The formula "nothing about Ukraine without Ukraine" is 100% valid here. No matter how much someone would like to "reshape" the world map, it will not be possible to do so. Of course, the summit may have negative consequences for Ukraine and Europe. For example, Trump may swing toward the rhetoric that Ukraine is an obstacle to peace: they say it does not want to negotiate, and therefore should be punished - by freezing the transfer of intelligence, banning the sale of American weapons.
I repeat, judging by open sources and available leaks, this summit has no breakthrough basis. Putin is traveling with the same demands. The only thing that has changed is that Trump, perhaps emboldened by his success in mediating between Armenia and Azerbaijan in signing the treaty of intentions, has decided to try to repeat the "success" here as well. Everything else - the reasons for aggression, the attempt to redraw international law - remains the same and remains unacceptable.
That is why I do not expect epochal events as a result of this meeting. Yes, there may be negative consequences, but there will definitely not be a situation that "everything has been decided and the war is over". Perhaps a freezing of the front in exchange for the lifting or easing of sanctions is being discussed, but so far everything looks the same as it did months ago.

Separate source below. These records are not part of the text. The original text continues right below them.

DFT results

HF adsorbed on α-quartz SiO2(10-10) with 7.6 vicinal silanols per nm², coverage 0.76 per nm², intact by RPA+rSE@PBEsol//r²SCAN+rVV10 (remark: not checked against measurements) → adsorption energy, negative when adsorption is favourable -0.59 eV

First-principles data

With r2SCAN meta-GGA, we obtain for La2MgNi2Al3 (Cm) a computed band-gap energy of 0.00 eV.

Calculations on C8H15F3N4O4 (P21) with HSE06 hybrid DFT yield a computed band-gap energy of 6.57 eV.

First-principles data

Task: estimate the DFT-PBEsol result for fluorine on the (111) surface of silicon (remark: counted from the hydrogen-terminated face).
Answer: induced surface stress -0.379 N/m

First-principles data

We ran r²SCAN on Si2GeSn (P-4m2) (+1% biaxial strain in the (110) plane, other dimensions held) and found that its calculated VBM–CBM gap is 0.31 eV.

We ran GGA-PBEsol on Cd2SeTe (P-4m2) (-2.4% biaxial strain in the (001) plane) and found that its lowest optical phonon frequency at Γ (imaginary shown as negative) is 29.86 cm^-1.

We ran r²SCAN on δ-HfN and found that its compression modulus is 292 GPa. Experimentally, it has a bulk modulus of 260 GPa.

We ran optB88-vdW on MoSTe (R3m) (-2.4% biaxial strain in the (0001) plane) and found that its lowest optical phonon frequency at Γ (imaginary shown as negative) is 157.7 cm^-1.

When Ti2InN (P63/mmc) (-1.5% uniaxial strain along [11-20]) is calculated with GGA-PBEsol, the near-Fermi-level density of states (DOS, window half-width ≈ 0.2 eV) is 0.523 states/eV per atom, the elastic strain energy is 2.213 meV per atom and the uniaxial stress (+ tensile, − compressive) is -3.466 GPa.

We ran GGA-PBEsol on ZnPbSe2 (#160) and found that its calculated VBM–CBM gap is 0.50 eV.

When La2Li2Si3O10 (#139) is calculated with r²SCAN, the theoretical density is 5.056 g/cm³, the mean nearest-neighbour (NN) spacing is 1.834 Å, the lattice parameter along the a axis is 3.506 Å, the length of lattice vector c is 28.64 Å and the average of the 5 shortest interatomic distances from the Li site is 2.363 Å.

We ran SevenNet-0+D3(BJ) (machine-learned potential) on InCuGeSe4 (#82) (biaxially strained by -1% in the (001) plane) and found that its cell volume per atom is 24.6 Å^3/atom.

We ran GFN1-xTB (tight binding) on 2H-WSSe (P63mc) (remark: doubtful: it relaxed to a cell whose proportions differ from the given one's by over 8%; without LO-TO splitting) and found that its maximum zone-center phonon frequency (no LO-TO splitting) is 419 cm^-1. In experiments on WSSe (P3m1), the highest zone-centre phonon is 422 cm⁻¹ (film, 1 layer, 10 K, Raman).

When SiCO4 (#20) (at a pressure of 15 GPa) is calculated with GGA-PBE, the hole eff. mass (directional harmonic avg.) is 1.692 m_0.

When a two-dimensional (2D) nanosheet of RhO2 (biaxially strained in plane by +2%) is calculated with PET-OMat-S (machine-learned potential), the lowest optical phonon frequency at Γ (imaginary shown as negative) is 444.1 cm^-1.

When Ni6Si2Ge (#174) is calculated with PET-OMat-S (machine-learned potential), the cell volume per atom is 11.4 Å^3/atom.

We ran GGA-PBEsol on SbInNi2O6 (R3) (+2% biaxial strain in the (0001) plane) and found that its cell volume per atom is 11.1 Å^3/atom.

When Al3BiO6 (#146) is calculated with r²SCAN, the electron effective mass is 0.63 m_0.

We ran SevenNet-l3i5 (machine-learned potential) on Zr3SrBa2O9 (#164) and found that its compression modulus is 150 GPa.

When hexagonal LaH3O3 (lattice fixed to that of PrH3O3) is calculated with HSEsol, the calculated VBM–CBM gap is 5.37 eV.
Computed values

CaGeP2S6 [P2_1] by r2SCAN+rVV10 => rigidity modulus 17.4 GPa, elastic modulus 43.6 GPa
Sb2SnTe4 [R-3m] by HSE06 => computed min. direct gap 0.46 eV
C2Nb3S [R3m] by r²SCAN => net magnetic moment μ 0.00 μB/atom
O6ScY3 [Ia-3] by r²SCAN => density ρ 4.79 g/cc, ΔE vs. competing phases 29 meV/atom, cohesive energy Ec 7.19 eV atom⁻¹
CrSi2 [I4/mmm] by r²SCAN => V/N 11.6 Å3/atom [lab value: CrSi2 (P6422): volume = 12.02 Å³/atom (diffraction)]
LiP4Ti3 [C2/m] by r²SCAN => net magnetic moment μ 0.00 μB/atom
InZrS2 [P-6m2] by r²SCAN (remark: the magnetic order is undecided) => maximum atomic magnetic moment μ_max 0.26 Bohr magnetons, volume magnetization μ0M 0.07 T, magnitude of the spin polarization at the Fermi level 49 %, magnetic energy difference ΔE = E_other − EFM (lowest-energy other order) 3.6 meV per magnetic atom
NbRbS3 [Cmc2_1], gap: HSE06, wavelength: 780, thickness: 500 by r2SCAN+rVV10 with independent particles and HSE06's gap => ion-clamped dielectric constant within the independent-particle approximation (IPA) 7.32
AlSi3Y2 [Imm2] by anisotropic Eliashberg theory in r2SCAN => superconducting transition temperature from anisotropic Eliashberg theory with the r2SCAN functional 1.7 K
MoO2(OH) [P1] by r2SCAN+rVV10 => enthalpy of formation -1.73 eV atom⁻¹
CGe3Mo5 [P6_3/mcm] by PBEsol => fully quasi-harmonic average linear thermal expansivity at room temperature using the PBEsol functional 7.2 10⁻⁶/K, magnitude ratio of negative to positive mode contributions to the CTE at room temperature (PBEsol) 0.0 %
GeS4Zn2 [I-4] by an independent-particle absorption spectrum (r2SCAN, shifted to HSE06's gap) => birefringence Δn at 589 nm 0.031, index of refraction at 589 nm 2.49, computed blueshift of the optical absorption onset from the electronic band gap 0.05 eV
S2SeSn3 [Ama2] by r²SCAN => density ρ 5.17 g/cc, ΔE vs. competing phases 21 meV/atom, cohesive energy Ec 3.49 eV atom⁻¹
CoGe2H6Mg6 [I4/mmm] by r²SCAN => V/N 12.8 Å3/atom
K3RhSn [P4/nmm] by PBEsol => density ρ 2.55 g/cc, N(EF) 0.46 per eV per atom
BiSb2Te [R-3m] by r²SCAN => enthalpy of formation 0.07 eV atom⁻¹
Bi3Sr [Pm-3m] by r²SCAN => solar absorption efficiency of a flat surface 23 %, plasmonic FOM (−Re ε/Im ε) at 633 nm 1.30, optical reflectivity at a wavelength of 633 nm 78 %, light transmittance τv for a 10-nm-thick layer 24 %
BeSSi [Pnma] by r²SCAN => ε(0) 9.3
BeGeLi6Si [P-6m2] by r²SCAN => enthalpy of formation -0.25 eV atom⁻¹
C11b NbSi2 [I4/mmm] by r2SCAN+rVV10 => width of the hyperbolic energy window 0.00 eV, CIELAB chroma C*ab 2, L* 75, red–green coordinate a* 1, b* value 1, smallest eigenvalue of the plasma frequency tensor 4.80 eV
BrK3S [Pm-3m] by r2SCAN+rVV10 => enthalpy of formation -1.37 eV atom⁻¹
BaAl2S4 [I422] by HSE06 => computed band-gap energy 4.93 eV [lab value: BaAl2S4 (cubic, Pa-3): band gap = 4.1 eV]
CuRbS4Y2 [Cmcm] by r²SCAN => enthalpy of formation -1.92 eV atom⁻¹
BiHo2O3Tb [C2/m], temperature: 300 by r²SCAN => κL,c(300 K) from DFT (r2SCAN) + phonon BTE 1.58 W m-1 K-1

DFT results

| Crystal | Symmetry | System | measured | Method | Remark | Result |
|---|---|---|---|---|---|---|
| SC16 GaAs | - | - | GaAs (F-43m): volume 22.59 Å³/atom (diffraction) | GFN1-xTB (tight binding) | - | cell volume per atom 22.1 Å3/atom |
| Ga$_2$Al$_3$PN$_4$ | No. 160 | - | - | HSE06 | - | computed band gap 0.00 eV |
| NbVO$_5$ | No. 40 | (001)-plane biaxial strain: +3.6% | - | r²SCAN | - | static dielectric constant ε$_0$ 12.3 |
| LiYPdGe | No. 216 | - | - | SevenNet-0 (machine-learned potential) | - | frequency of the lowest Γ-point optical mode (negative values denote imaginary frequencies) 111.7 cm^-1 |
| V$_2$Os | No. 164 | - | - | optB88-vdW | - | cell volume per atom 13.6 Å3/atom |
| Nb$_3$Mo$_3$CuAl | No. 25 | - | - | GGA-PBEsol | doubtful | EPC constant λ 1.300; electronic mean free path at T = 300 K 1.197 nm |
| PtNi$_2$Si$_3$ | No. 123 | - | - | GGA-PBEsol | - | frequency of the lowest Γ-point optical mode (negative values denote imaginary frequencies) 34.72 cm^-1 |
| Rb$_2$LaBiTe$_4$ | No. 10 | - | - | LDA | - | cell volume per atom 37.6 Å3/atom |
| Na$_6$AsPS$_8$ | No. 6 | - | - | rVV10 | doubtful | electron effective mass m* 0.63 m_0 |
| GaAl$_2$N$_3$ | No. 71 | -2.4% strain along the [010] axis, no transverse cell relaxation | GaAl2N3 (alloy, P63mc): band gap 4.87 eV (film, optical transmittance and reflectance) | GLLB-SC | - | computed lowest direct band-gap energy E$_{dir}$ 5.098 eV |
| Ta$_2$GaC | No. 166 | - | - | GGA-PBEsol | - | bulk elastic modulus 197 GPa |
| IrNi | P4/mmm | - | - | WC | - | density of states within about 0.2 eV of the Fermi energy 1.116 states/eV per atom; mean Fermi velocity ⟨v$_F$⟩ 4.029 10⁵ m/s |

{"compound": "tetragonal magnesium cobalt aluminum oxide MgCo2Al6O12", "space_group": "I41/amd", "method": "r2SCAN+U+rVV10", "net spin moment [μB/atom]": 0.00}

Computed values

According to DFT (PBEsol), Mg6ZnO7 (space group R-3m, #166) (under an applied pressure of 4 GPa) (remark: without LO-TO splitting) has a highest Γ-point phonon frequency of 699 cm-1. According to HSEsol, W2IrRu (space group P4/mmm) (remark: without LO-TO splitting) has a highest Γ-point phonon frequency of 225 cm-1. According to DFT (PBEsol), beta-WP2 ((100) plane strained biaxially by +1%) (remark: without LO-TO splitting) has a highest Γ-point phonon frequency of 522 cm-1. Experiment gives unstrained WP2 (Cmc21) a highest zone-centre phonon of 550 cm⁻¹ (single crystal, Raman scattering). At the hybrid DFT (HSE06) level, Sc2RhPt (space group P4/mmm) (remark: without LO-TO splitting) shows a highest Γ-point phonon frequency of 319 cm-1. According to DFT (r2SCAN), Mg2HgZn5Se8 (space group P3m1, #156) (with the lattice vectors of Mg2HgZn5S8) (remark: without LO-TO splitting) has a highest Γ-point phonon frequency of 406 cm-1. At the DFT (PBEsol) level, AlPS3Se (space group P1, #1) (remark: without LO-TO splitting) shows a highest Γ-point phonon frequency of 533 cm-1. According to DFT (r2SCAN), Pb2SSe (space group I4_1/amd, #141) (under an applied pressure of 1 GPa) (remark: without LO-TO splitting) has a highest Γ-point phonon frequency of 180 cm-1. According to DFT (PBEsol), LiZrIrSn (space group F-43m, #216) (remark: without LO-TO splitting) has a highest Γ-point phonon frequency of 385 cm-1. At the DFT (PBEsol) level, NiCrF6 (space group R-3) (remark: without LO-TO splitting) shows a highest Γ-point phonon frequency of 561 cm-1. At the DFT (PBEsol) level, Cd7S2Se3Te2 (space group R3m, #160) (remark: without LO-TO splitting) shows a highest Γ-point phonon frequency of 278 cm-1. At the PET-OMAD-S (machine-learned potential) level, CsKPdGe2 (space group P-6m2, #187) ((10-10) plane strained biaxially by +1%) (remark: without LO-TO splitting) shows a highest Γ-point phonon frequency of 357 cm-1. At the PET-OMAD-S+D3(BJ) (machine-learned potential) level, Cd5SSe2Te2 (space group R3m, #160) (remark: without LO-TO splitting) shows a highest Γ-point phonon frequency of 285 cm-1. According to PET-OMat-S (machine-learned potential), BaIn5 (space group P6/mmm) (remark: without LO-TO splitting) has a highest Γ-point phonon frequency of 119 cm-1. According to PET-MAD-S 1.6 (machine-learned potential), CoIrGe2 (space group Pmn2_1, #31) (remark: without LO-TO splitting) has a highest Γ-point phonon frequency of 289 cm-1. At the hybrid DFT (HSE06) level, InAl2B2N5 (space group Imm2) (-3% uniaxial strain along [001]) (remark: without LO-TO splitting) shows a highest Γ-point phonon frequency of 980 cm-1. At the DFT (PBEsol) level, Sc3In3Ga2N8 (space group P2/m, #10) (+2.4% (010) biaxial strain, out-of-plane dimension fixed) (remark: without LO-TO splitting) shows a highest Γ-point phonon frequency of 587 cm-1.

Calculations on Ga3AlP3Sb (P3m1) (+3% biaxial strain in the (10-10) plane) with PET-OMAD-S+D3(BJ) (machine-learned potential) yield an atomic volume of 22.2 Å³/atom.

With PBE+U, we obtain for Sr3ScFeO6 (R-3c) an atomic volume of 14.1 Å³/atom.

Calculations on GeBi2Te4 (R3m) (under biaxial strain of +1.5% in the (0001) plane) with rVV10 yield an atomic volume of 34.6 Å³/atom. Experiment gives unstrained GeBi2Te4 (R-3m) a volume of 29.61 Å³/atom (diffraction).

Calculations on Hf2InC MAX phase (P63/mmc) (+4.5% biaxial strain in the (0001) plane) with PET-MAD-S 1.6 (machine-learned potential) yield an atomic volume of 18.8 Å³/atom.

Calculations on paraelectric LiNbO3 (R-3c) with GGA-PBEsol yield an atomic volume of 10.6 Å³/atom. Measurements on LiNbO3 (R-3c) find a volume of 10.29 Å³/atom (diffraction).

Calculations on Nb (Im-3m) with PW91 yield an atomic volume of 18.0 Å³/atom. As measured, it has a volume of 18.07 Å³/atom (diffraction).

Calculations on Gd2Au2GaP (gadolinium gold gallium phosphide) (P-6m2) (external pressure of 6 GPa) with GGA-PBEsol yield an atomic volume of 19.3 Å³/atom.

With MACE-MPA-0 (machine-learned potential), we obtain for MnSiN2 (Cm) an atomic volume of 10.4 Å³/atom. In experiments on MnSiN2 (Pna21), the volume is 10.83 Å³/atom (diffraction).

Computed values

- CdHg4S2Se3 (space group I-4m2): GGA-PBEsol (remark: doubtful: it relaxed to a cell whose proportions differ from the given one's by over 8%) average volume per atom 27.4 A^3/atom
- Y6Rh5Cu (space group Cmmm): PET-OMAD-S (machine-learned potential) average volume per atom 19.4 A^3/atom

We ran r2SCAN+rVV10 on ThTe₂I₂ (C2/m) and found that its hole effective mass in the heaviest direction is 40.04 mₑ, its splitting between the top two valence bands at the VBM is 0.42 eV, its closest approach in energy of the next band to the lowest conduction band in the vicinity of the CBM is 0.66 eV, its smallest separation ΔE_min to the next band for near-edge hole states is 0.25 eV and its larger of the average electron and hole effective masses is 1.43 mₑ.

Compound  Symmetry  System  Functional  Remark  Result
orthorhombic In5Y3  Cmcm, no. 63  r²SCAN geometry, b < a < c setting  DFT-r2SCAN  -  (ρ₀λ)_a, constant mean free path 21.1 ×10⁻¹⁶ Ω m²; ρ₀λ product along b (constant mean free path approximation) 30.3 ×10⁻¹⁶ Ω m²; resistivity–mean free path product for transport along c, constant-λ approximation 21.4 ×10⁻¹⁶ Ω m²; resistivity scaling figure of merit ρλ (constant-λ approximation, from orientation-averaged σ) 23.6 ×10⁻¹⁶ Ω m²
Ni2Si  Pnma  -  DFT-r2SCAN  not checked against measurements  combined area of the spin-up and spin-down Fermi surfaces 26.6 Å⁻²; Fermi velocity averaged over the Fermi surface 4.57 ×10⁵ m/s; Fermi-level DOS per atom 0.501 states/(eV atom)
hydroxylated α-Al2O3(0001), with 15.3 bridging OH per nm²  -  band of the antisymmetric deformation of CH3 bonded to Si (6 modes per cell) at the reacting site after the step O-H* + SiMe3(NMe2) → O-SiMe3* + HNMe2, 1.4 nm² cell  r2SCAN+rVV10  such values missed their lab check in r2SCAN+rVV10; the product may have lower forms  intensity-weighted mean harmonic frequency 1475 cm⁻¹; harmonic frequency with H replaced by D 1065 cm⁻¹
amorphous SiO2 with 2.1 OSiMe3 and 2.1 OH per nm²  -  surface O atom (bonded to 2 Si; 4.9 Å below the surface's top heavy atom; one of 17 alike)  r2SCAN+rVV10  one small patch, and a learned potential made the glass; the surface is metastable, as it has a lower form  bonded O–Si distance 1.64 Å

formula, space group, case, method, mean density of states in a window of roughly ±0.4 eV centred on E_F [states/eV per atom]
CaMgLa2, P4/mmm, "Zr_Ca, substituted fraction x = 1/8", HSE06, 0.929
Sr2Mg5In3, P-4m2, "neutral In_Mg (site 4 of 4), supercell of 30 atoms", HSE06, 0.411
BaAg6In6, C2/m, "neutral V_In (site 2 of 3), supercell of 26 atoms", PBEsol, 0.388
Nb14WMn, P4/mmm, "neutral Nb vacancy (site 2 of 5), 32-atom cell", PBEsol, 1.152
DFT results

TaPd7 (I4/mmm, no. 139), under biaxial strain of +3% in the (110) plane by DFT-r2SCAN => density of states N(E) averaged over approximately EF ± 0.2 eV 0.433 states/eV per atom, mean in-plane stress σ∥ (positive = tensile) 9.249 GPa
CuAgGa2Se4 (P1, no. 1) by DFT-HSE06 => calculated Eg 0.16 eV
Ag5Mn2Sb (I4mm, no. 107) by DFT-HSE06 => calculated Eg 0.00 eV
Cd2PbSe2Te (P3m1, no. 156) by DFT-PBEsol => average electron effective mass 0.17 m₀
Ba2HfZrSb4 (P2/m, no. 10) by PET-MAD-S 1.6 (machine-learned potential) => ΔHf -0.98 eV/atom
NiAg8 (I4/mmm), +6.75% shear strain between [001] and [100] by DFT-PBEsol (remark: doubtful: two programs disagree under PBEsol) => n at 193 nm 1.018
chlorine (Cmce, no. 64), under uniaxial strain of +0.75% in the [100] direction by GW (G₀W₀@HSE06) => calculated Eg 6.96 eV
Fe5BPb2 (I4/mcm) by PET-OMat-S (machine-learned potential) => ΔHf 0.35 eV/atom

- What do Ukrainians and Russians expect from the summit in Alaska?
- Ukrainians, of course, would like peace to come: to stop terrorizing cities, to stop killing men and women on the front. This is absolutely normal, because Ukraine did not start this war, it is a peace-loving nation, and the full, one hundred percent blame for it lies with the Russian people and society as a whole, not just Putin.
As for Russians, they too would like the war to end - but for pragmatic, not moral reasons. If we divide Russian society into four main groups in relation to the war, the largest is the politically amorphous mass that does not condemn the war as aggressive and invasive, but does not want to experience the discomforts: mass mobilization, a sharp deterioration in living standards, forced deployment to the front, the risk of death, the expansion of the conflict beyond Ukraine to the regional level.
Russian society wants the war to stop not for the sake of peace, but for its own convenience. If Putin had decided to "subfreeze" the war (rather than stop it - after all, it would have continued in various forms and could have entered an active phase again), most Russians would have been relieved.